Aubergine rolls
Ingredients
for 4 people
| 800 g | aubergines, cut lengthwise into slices approx. 5 mm thick |
| ½ tsp | salt |
| 2 tbsp | olive oil |
| 250 g | ricotta |
| 40 g | grated Parmesan |
| 40 g | pitted mixed olives, finely chopped |
| 8 | dried tomatoes in oil, drained, finely chopped |
| 1 | organic lemon, use only ½ of grated zest |
| salt and pepper to taste |
| 4 piece | cling film |
| 30 g | bread day old, cut into cubes |
| 2 tbsp | white balsamic vinegar |
| 2 tbsp | olive oil |
| 1 bunch | basil, roughly chopped |
| 1 bunch | flat-leaf parsley, finely chopped |
| 1 tbsp | capers, rinsed, drained |
| 2 | anchovy fillets, as desired |
| ½ dl | water |
| salt and pepper to taste |
How it's done
Aubergines
Salt the aubergines and leave to sit for approx. 30 mins.

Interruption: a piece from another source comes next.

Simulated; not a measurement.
{"material": "amorphous HfO₂", "defect": "Rh in place of Hf", "method": "These results are calculated by density functional theory, in the hybrid HSE06 unless a key names another functional. The film is modelled by 6 periodic cells, with no surface, which were chosen from 12 for a low energy and a wide gap. First the learned potential PET-MAD-S 1.6 quenched them from the melt at about 70 K/ps, with springs to keep hot anions from pairing. r²SCAN then aged each by keeping whichever of over 100 local disturbances lowered it, and r²SCAN+rVV10 relaxed it to zero stress. Plain r²SCAN then relaxed its atoms once more. Each site is a random Hf atom of a cell. The film only relaxes about the defect, and isn't melted or annealed with it, so an impurity that was there during growth may be bonded otherwise. Our plane-wave PAW DFT code relaxed each charge at fixed volume and spin, first in r²SCAN (500 eV) from distorted starts and from the neighbouring charges' structures, and then in HSE06 (450 eV) from the best of those, at Γ. Spin–orbit coupling and zero-point motion are left out. Charged cells have Kumagai and Oba's correction, and vertical levels that of Gake et al., both in our own code, with the film's dielectric constants from perturbation theory in r²SCAN, at Γ in one to three of its cells.", "known_error": "In our tests, mostly on vacancies, H and main-group guests in oxides and nitrides, a site's thermodynamic level in HSE06 moved by 0.05 eV in VASP at the same structures (root mean square), by 0.2 in a cell four times as large, and by 0.2 with 60% more starts, which moved a mean of six sites by 0.1. Most hardly moved, and a few by 1 eV or more. Those starts moved HSE06's vertical levels by 0.4 eV, and formation energies in both HSE06 and r²SCAN by 0.2, apart from two sites in Si₃N₄. Where we compared them, HSE06's gaps of such cells lay from about 1.5 eV under measured ones (SiO₂ and AlN) to about 1 over (Nb₂O₅), so whether a level near an edge is in a real film's gap isn't settled.", "check_against_measurements": "In HSE06, eleven vertical levels in amorphous oxides were 0.9 eV from measured absorption, photoemission and detrapping energies (root mean square), which misses our bar of 0.6, though an absorption also has the attraction that these leave out. The error in a change was 1.2 eV, against 2.1 for predicting none. HSE06's thermodynamic levels in two silicate glasses failed against redox potentials in melts: under 80% of pairs were in order, and changes were worse than predicting none. A melt compensates each charge and these cells don't, and the errors follow the defect's charge, by about 1 eV for each unit.", "definitions": "A level is the Fermi level at which two relaxed charges are equal in energy, whatever barrier lies between them. A vertical level keeps the atoms of its first charge, and has no attraction between electron and hole. Each method's edges are its own highest filled and lowest empty levels of the same cell with nothing added. They can be tail states, and they and the film's own traps can lie on the miscoordinated atoms that a fast quench leaves. U is the level at which a charge gains an electron less that at which it loses one. It is given only at sites where every carrier is on or beside the defect, and the spin on the Rh changes in both steps with no bond between anions made or broken, so its mean needn't be the difference of the mean levels. A carrier counts as spread if under about half of it lies in a sphere of 15 atoms' volume. So small a cell can't hold a shallow, hydrogen-like state. A state with no unpaired electron is spin-restricted. Each method has its own state of each charge, which is the lowest that it found, except that one with a spread carrier has to be 0.7 eV lower to count, and one with a carrier trapped elsewhere 0.5 eV. Charges that weren't tried can be lower, as the film itself can trap further carriers. A bond is any contact within 0.45 Å of the covalent radii's sum that no third atom bridges at over 80°. Formation energies have the Fermi level at the method's own valence edge, and exchange atoms with fcc Rh and hcp Hf. They leave out what the glass itself gained, where undoing the defect shows a gain. If the Rh held all the change, its formal valence would be the charge plus 4. An atom's spin or share is that in its Voronoi cell.", "charges_tried": ["+1", "0", "−1", "−2", "−3"], "site": "6 of 6", "place_angstrom": [3.78, 1.9, 6.77], "bonds_of_the_Hf_that_was_there_in_r2scan": "O at 1.99, O at 2.02, O at 2.05, O at 2.07, O at 2.10, O at 2.43 Å", "the_host_cells_atoms_by_number_of_bonds_in_r2scan": {"Hf": {"5": 1, "6": 12, "7": 19, "8": 4}, "O": {"2": 3, "3": 42, "4": 25, "5": 2}}, "structure_before_relaxing_made_from_the_r2scan_host": {"lattice_angstrom": [[11.318, 0.218, -0.187], [0.216, 10.967, -0.018], [-0.187, -0.018, 10.689]], "positions_angstrom": {"Hf1": [10.1, 7.27, 6.88], "Hf2": [10.08, 7.34, -0.16], "Hf3": [4.22, 4.71, 1.27], "Hf4": [3.18, 8.56, 7.41], "Hf5": [4.3, 5.72, 5.97], "Hf6": [0.74, 1.91, 9.26], "Hf7": [3.31, 7.65, 10.53], "Hf8": [9.92, 6.94, 3.65], "Hf9": [4.31, 1.42, 3.61], "Hf10": [8.03, 4.73, 6.18], "Hf11": [7.99, 10.23, 10.1], "Hf12": [1.18, 5.61, 9.34], "Hf13": [7.8, 1.91, 4.42], "Hf14": [5.63, 3.45, 8.88], "Hf15": [8.94, 9.8, 5.06], "Hf16": [10.22, 3.78, 3.94], "Hf17": [-0.33, 9.79, 8.67], "Hf18": [8.78, 4.35, 9.51], "Hf19": [6.71, 10.39, 2.45], "Hf20": [6.57, 7.14, 8.35], "Hf21": [2.04, 3.28, 3.38], "Hf22": [1.45, 6.5, 2.17], "Hf23": [1.15, 5.49, 5.66], "Hf24": [7.9, 4.55, 2.11], "Hf25": [3.75, 8.6, 3.21], "Hf26": [6.62, 7.55, 4.53], "Hf27": [10.22, 2.08, 1.03], "Hf28": [1.9, 0.21, 1.03], "Hf29": [4.54, -0.04, 9.56], "Hf30": [0.54, 1.5, 5.99], "Hf31": [6.94, 7.34, 1.05], "Hf32": [6.18, 10.42, 6.59], "Hf33": [1.08, 9.06, 5.13], "Hf34": [10.05, 9.96, 1.89], "Hf35": [8.76, 1.84, 7.6], "O36": [9.69, 5.17, 2.56], "O37": [3.11, 9.21, 5.15], "O38": [9.78, 5.43, 5.28], "O39": [1.72, 8.12, 3.36], "O40": [7.88, 0.41, 6.14], "O41": [3.01, 9.28, 1.21], "O42": [3.91, 9.16, 9.28], "O43": [-0.02, 0.03, 1.91], "O44": [1.46, 3.71, 9.03], "O45": [4.67, 6.93, 7.61], "O46": [5.22, 1.12, 5.49], "O47": [6.82, 5.11, 8.75], "O48": [8.09, 9.11, 1.48], "O49": [5.84, 8.35, 2.53], "O50": [0.67, 3.43, 5.29], "O51": [7.43, 2.56, 8.99], "O52": [6.85, 9.63, 4.55], "O53": [2.89, 4.73, 4.82], "O54": [10.83, 1.2, 7.48], "O55": [6.56, 8.44, 6.69], "O56": [8.64, 3.49, 0.59], "O57": [6.64, 10.46, 8.54], "O58": [4.18, 3.32, 2.84], "O59": [8.41, 6.46, 7.53], "O60": [6.31, 1.42, 3.07], "O61": [10.65, 7.96, 8.67], "O62": [4.65, 7.15, 4.48], "O63": [10.56, 7.67, 1.81], "O64": [8.84, 0.55, 0.82], "O65": [4.28, 10.51, 7.26], "O66": [7.81, 4.04, 4.18], "O67": [8.43, 6.07, 0.42], "O68": [6.09, 5.48, 1.71], "O69": [6.28, 10.68, 0.41], "O70": [13.85, 1.58, 2.38], "O71": [8.97, 2.56, 2.78], "O72": [8.68, 7.77, 5.19], "O73": [9.27, 3.87, 7.57], "O74": [4.69, 10.48, 3.01], "O75": [0.48, 5.53, 3.71], "O76": [0.31, 5.68, 7.47], "O77": [3.1, 5.57, 10.33], "O78": [8.67, 10.98, 3.39], "O79": [-0.68, 5.29, -0.74], "O80": [1.95, 1.55, 7.47], "O81": [4.43, 3.86, 7.11], "O82": [10.03, 2.55, 9.59], "O83": [2.17, 4.61, 1.87], "O84": [4.95, 3.51, 10.67], "O85": [4.87, 1.65, 8.45], "O86": [10.4, 9.15, 3.78], "O87": [9.76, 2.22, 5.3], "O88": [2.78, 1.97, 4.98], "O89": [3.51, 6.84, 1.9], "O90": [2.57, 6.8, 6.28], "O91": [0.65, 10.94, 4.84], "O92": [10.21, 9.42, -0.15], "O93": [1.0, 6.91, 0.3], "O94": [5.38, 7.29, 10.3], "O95": [8.98, 0.03, 8.69], "O96": [7.32, 2.83, 6.29], "O97": [11.37, 7.46, 5.24], "O98": [12.01, 2.19, 11.05], "O99": [2.2, 7.41, 8.86], "O100": [10.13, 9.39, 6.61], "O101": [0.15, 2.76, 2.81], "O102": [7.8, 8.15, 9.74], "O103": [3.03, 0.9, 10.38], "O104": [7.86, 6.76, 3.06], "O105": [1.33, 9.34, 7.2], "O106": [0.72, -0.22, 9.83], "O107": [6.39, 5.84, 5.77], "Rh108": [3.78, 1.9, 6.77]}}, "gap_in_hse06_ev": 5.61, "gap_in_r2scan_ev": 4.49, "levels": [{"charges": "+1/0", "above_valence_edge_in_hse06_ev": 1.04, "below_conduction_edge_in_hse06_ev": 4.57, "above_valence_edge_in_r2scan_ev": 0.54}, {"charges": "0/−1", "above_valence_edge_in_hse06_ev": 1.76, "below_conduction_edge_in_hse06_ev": 3.85, "above_valence_edge_in_r2scan_ev": 1.24}, {"charges": "−1/−2", "above_valence_edge_in_hse06_ev": 2.98, "below_conduction_edge_in_hse06_ev": 2.63, "above_valence_edge_in_r2scan_ev": 2.34}, {"charges": "−2/−3", "above_valence_edge_in_hse06_ev": 4.33, "below_conduction_edge_in_hse06_ev": 1.28, "above_valence_edge_in_r2scan_ev": 3.49}], "vertical_levels": [{"from_charge": "+1", "to_charge": "0", "above_valence_edge_in_hse06_ev": 2.46, "below_conduction_edge_in_hse06_ev": 3.15}, {"from_charge": "0", "to_charge": "+1", "above_valence_edge_in_hse06_ev": 0.18, "below_conduction_edge_in_hse06_ev": 5.43}, {"from_charge": "0", "to_charge": "−1", "above_valence_edge_in_hse06_ev": 2.77, "below_conduction_edge_in_hse06_ev": 2.84}, {"from_charge": "−1", "to_charge": "0", "above_valence_edge_in_hse06_ev": 0.77, "below_conduction_edge_in_hse06_ev": 4.84}, {"from_charge": "−1", "to_charge": "−2", "above_valence_edge_in_hse06_ev": 4.7, "below_conduction_edge_in_hse06_ev": 0.91}, {"from_charge": "−2", "to_charge": "−1", "above_valence_edge_in_hse06_ev": 1.66, "below_conduction_edge_in_hse06_ev": 3.95}, {"from_charge": "−2", "to_charge": "−3", "above_valence_edge_in_hse06_ev": 5.52, "below_conduction_edge_in_hse06_ev": 0.09}, {"from_charge": "−3", "to_charge": "−2", "above_valence_edge_in_hse06_ev": 3.08, "below_conduction_edge_in_hse06_ev": 2.53}], "u_by_charge_in_hse06_ev": {"0": 0.72, "−1": 1.21, "−2": 1.35}, "states_in_hse06": [{"charge": "+1", "unpaired_electrons": 0, "carriers": "on or beside the defect", "lowest_of_the_charges_tried_at_fermi_levels": "below 1.04 eV", "formation_energy_in_r2scan_ev": 9.11, "correction_included_in_hse06_ev": -0.02, "bonds_of_the_added_Rh": "O at 1.80, O at 1.82, O at 1.84, O at 1.96, O at 2.00 Å", "other_minima": [{"uncorrected_energy_over_this_in_hse06_ev": 0.14, "unpaired_electrons": 2}, {"uncorrected_energy_over_this_in_hse06_ev": 0.92, "unpaired_electrons": 4}], "unpaired_electrons_tried_in_either_method": [0, 2, 4], "starts": {"HSE06": 9, "r²SCAN": 19}, "largest_force_ev_per_angstrom": 0.021, "relaxed_positions_of_atoms_that_moved_over_0.15_angstrom": {"Hf14": [5.7, 3.32, 8.92], "O42": [3.76, 9.17, 9.4], "O46": [4.95, 1.13, 5.69], "O47": [6.79, 5.01, 8.63], "O54": [11.0, 1.24, 7.49], "O60": [6.26, 1.39, 3.28], "O65": [4.38, 10.2, 7.35], "O80": [2.19, 1.52, 7.38], "O85": [4.76, 1.64, 8.34], "Rh108": [3.77, 2.07, 6.71]}}, {"charge": "0", "unpaired_electrons": 1, "carriers": "on or beside the defect", "lowest_of_the_charges_tried_at_fermi_levels": "above 1.04 eV and below 1.76 eV", "formation_energy_in_r2scan_ev": 9.66, "bonds_of_the_added_Rh": "O at 1.91, O at 1.93, O at 1.97, O at 2.04, O at 2.13, O at 2.14 Å", "atoms_with_most_spin": [{"atom": "Rh108", "spin": 0.67}, {"atom": "O80", "spin": 0.12, "from_the_added_atom_angstrom": 1.9, "bonds": "Rh at 1.93, Hf at 2.06, Hf at 2.17 Å"}, {"atom": "O46", "spin": 0.1, "from_the_added_atom_angstrom": 2.0, "bonds": "Rh at 1.97, Hf at 2.12, Hf at 2.14 Å"}], "other_minima": [{"uncorrected_energy_over_this_in_hse06_ev": 0.43, "unpaired_electrons": 3}], "unpaired_electrons_tried_in_either_method": [1, 3, 5], "starts": {"HSE06": 4, "r²SCAN": 13}, "largest_force_ev_per_angstrom": 0.01, "relaxed_positions_of_atoms_that_moved_over_0.15_angstrom": {"O80": [2.06, 1.64, 7.53], "O88": [2.78, 1.84, 5.06], "Rh108": [3.84, 1.73, 6.8]}}, {"charge": "−1", "unpaired_electrons": 0, "carriers": "on or beside the defect", "lowest_of_the_charges_tried_at_fermi_levels": "above 1.76 eV and below 2.98 eV", "formation_energy_in_r2scan_ev": 10.9, "correction_included_in_hse06_ev": 0.2, "bonds_of_the_added_Rh": "O at 1.97, O at 2.00, O at 2.04, O at 2.09, O at 2.13, O at 2.23 Å", "other_minima": [{"uncorrected_energy_over_this_in_hse06_ev": 0.21, "unpaired_electrons": 2}], "unpaired_electrons_tried_in_either_method": [0, 2, 4], "starts": {"HSE06": 2, "r²SCAN": 15}, "largest_force_ev_per_angstrom": 0.022, "relaxed_positions_of_atoms_that_moved_over_0.15_angstrom": {"Hf13": [7.65, 1.92, 4.55], "Hf14": [5.65, 3.39, 8.67], "Hf30": [0.83, 1.51, 6.07], "O44": [1.4, 3.77, 9.17], "O46": [5.48, 1.25, 5.42], "O54": [10.97, 1.25, 7.51], "O65": [4.24, 10.57, 7.04], "O80": [2.11, 1.66, 7.6], "O84": [4.87, 3.57, 10.44], "O85": [5.01, 1.52, 8.35], "O87": [9.63, 2.23, 5.4], "O96": [7.3, 2.88, 6.44], "Rh108": [3.91, 1.7, 6.73]}}, {"charge": "−2", "unpaired_electrons": 1, "carriers": "on or beside the defect", "lowest_of_the_charges_tried_at_fermi_levels": "above 2.98 eV and below 4.33 eV", "formation_energy_in_r2scan_ev": 13.24, "correction_included_in_hse06_ev": 0.62, "bonds_of_the_added_Rh": "O at 2.02, O at 2.02, O at 2.03, O at 2.13 Å", "atoms_with_most_spin": [{"atom": "Rh108", "spin": 0.86}], "other_minima": [{"uncorrected_energy_over_this_in_hse06_ev": 0.9, "unpaired_electrons": 3}], "unpaired_electrons_tried_in_either_method": [1, 3], "starts": {"HSE06": 2, "r²SCAN": 13}, "largest_force_ev_per_angstrom": 0.02, "relaxed_positions_of_atoms_that_moved_over_0.15_angstrom": {"Hf14": [5.59, 3.39, 8.73], "Hf30": [0.68, 1.52, 6.02], "O45": [4.72, 7.08, 7.56], "O46": [5.45, 1.16, 5.41], "O55": [6.72, 8.49, 6.68], "O65": [4.35, 10.25, 7.22], "O81": [4.55, 4.2, 7.2], "O84": [4.87, 3.52, 10.53], "O85": [4.91, 1.56, 8.29], "O88": [2.67, 1.84, 4.92], "Rh108": [3.78, 1.72, 6.62]}}, {"charge": "−3", "unpaired_electrons": 0, "carriers": "on or beside the defect", "lowest_of_the_charges_tried_at_fermi_levels": "above 4.33 eV", "formation_energy_in_r2scan_ev": 16.73, "correction_included_in_hse06_ev": 1.18, "bonds_of_the_added_Rh": "O at 2.02, O at 2.02, O at 2.07, O at 2.12 Å", "other_minima": [{"uncorrected_energy_over_this_in_hse06_ev": 0.14, "unpaired_electrons": 2}], "unpaired_electrons_tried_in_either_method": [0, 2, 4], "starts": {"HSE06": 2, "r²SCAN": 13}, "largest_force_ev_per_angstrom": 0.009, "relaxed_positions_of_atoms_that_moved_over_0.15_angstrom": {"Hf3": [4.23, 4.58, 1.05], "Hf13": [7.5, 1.98, 4.56], "Hf14": [5.65, 3.31, 8.52], "Hf16": [10.2, 3.66, 4.05], "Hf30": [1.15, 1.48, 6.09], "O36": [9.63, 5.09, 2.69], "O37": [3.01, 9.33, 5.04], "O42": [3.7, 9.23, 9.41], "O45": [4.71, 7.14, 7.55], "O46": [5.52, 1.26, 5.28], "O54": [10.96, 1.42, 7.39], "O55": [6.77, 8.56, 6.65], "O57": [6.71, 10.34, 8.57], "O60": [6.3, 1.44, 2.88], "O65": [4.42, 10.03, 7.3], "O66": [7.41, 4.05, 4.22], "O68": [6.06, 5.38, 1.58], "O71": [8.87, 2.58, 2.91], "O80": [2.19, 1.53, 7.75], "O81": [4.54, 4.36, 7.25], "O84": [4.86, 3.48, 10.33], "O85": [5.09, 1.37, 8.11], "O87": [9.34, 2.49, 5.46], "O91": [0.59, 11.01, 5.0], "O96": [7.1, 2.94, 6.54], "O103": [3.19, 0.87, 10.49], "O107": [6.42, 6.0, 5.85], "Rh108": [3.86, 1.69, 6.53]}}]}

Dab the aubergines dry, brush both sides with oil. Fry the aubergines in a grill pan over a medium heat for approx. 3 mins. on each side, then remove and allow to cool. Set aside 20 attractive, equally sized aubergine slices, finely chop the remaining pieces (trimmings and small slices).
Filling
Combine the ricotta, chopped aubergine, Parmesan, olives, tomatoes, and lemon zest, season.
Rolls
Lay out cling film on the work surface. Place approx. 5 slices of aubergine on top of one another, overlapping significantly to form four rectangles. Distribute the filling in the centre of the overlapping aubergine slices, roll up the slices using the cling film and chill, wrapped in the film, for approx. 20 minutes.
Salsa verde
Puree the bread in a food processor along with all the other ingredients up to and including the water until smooth, season. Spread the sauce on the plates. Remove the aubergine rolls from the foil, arrange on top.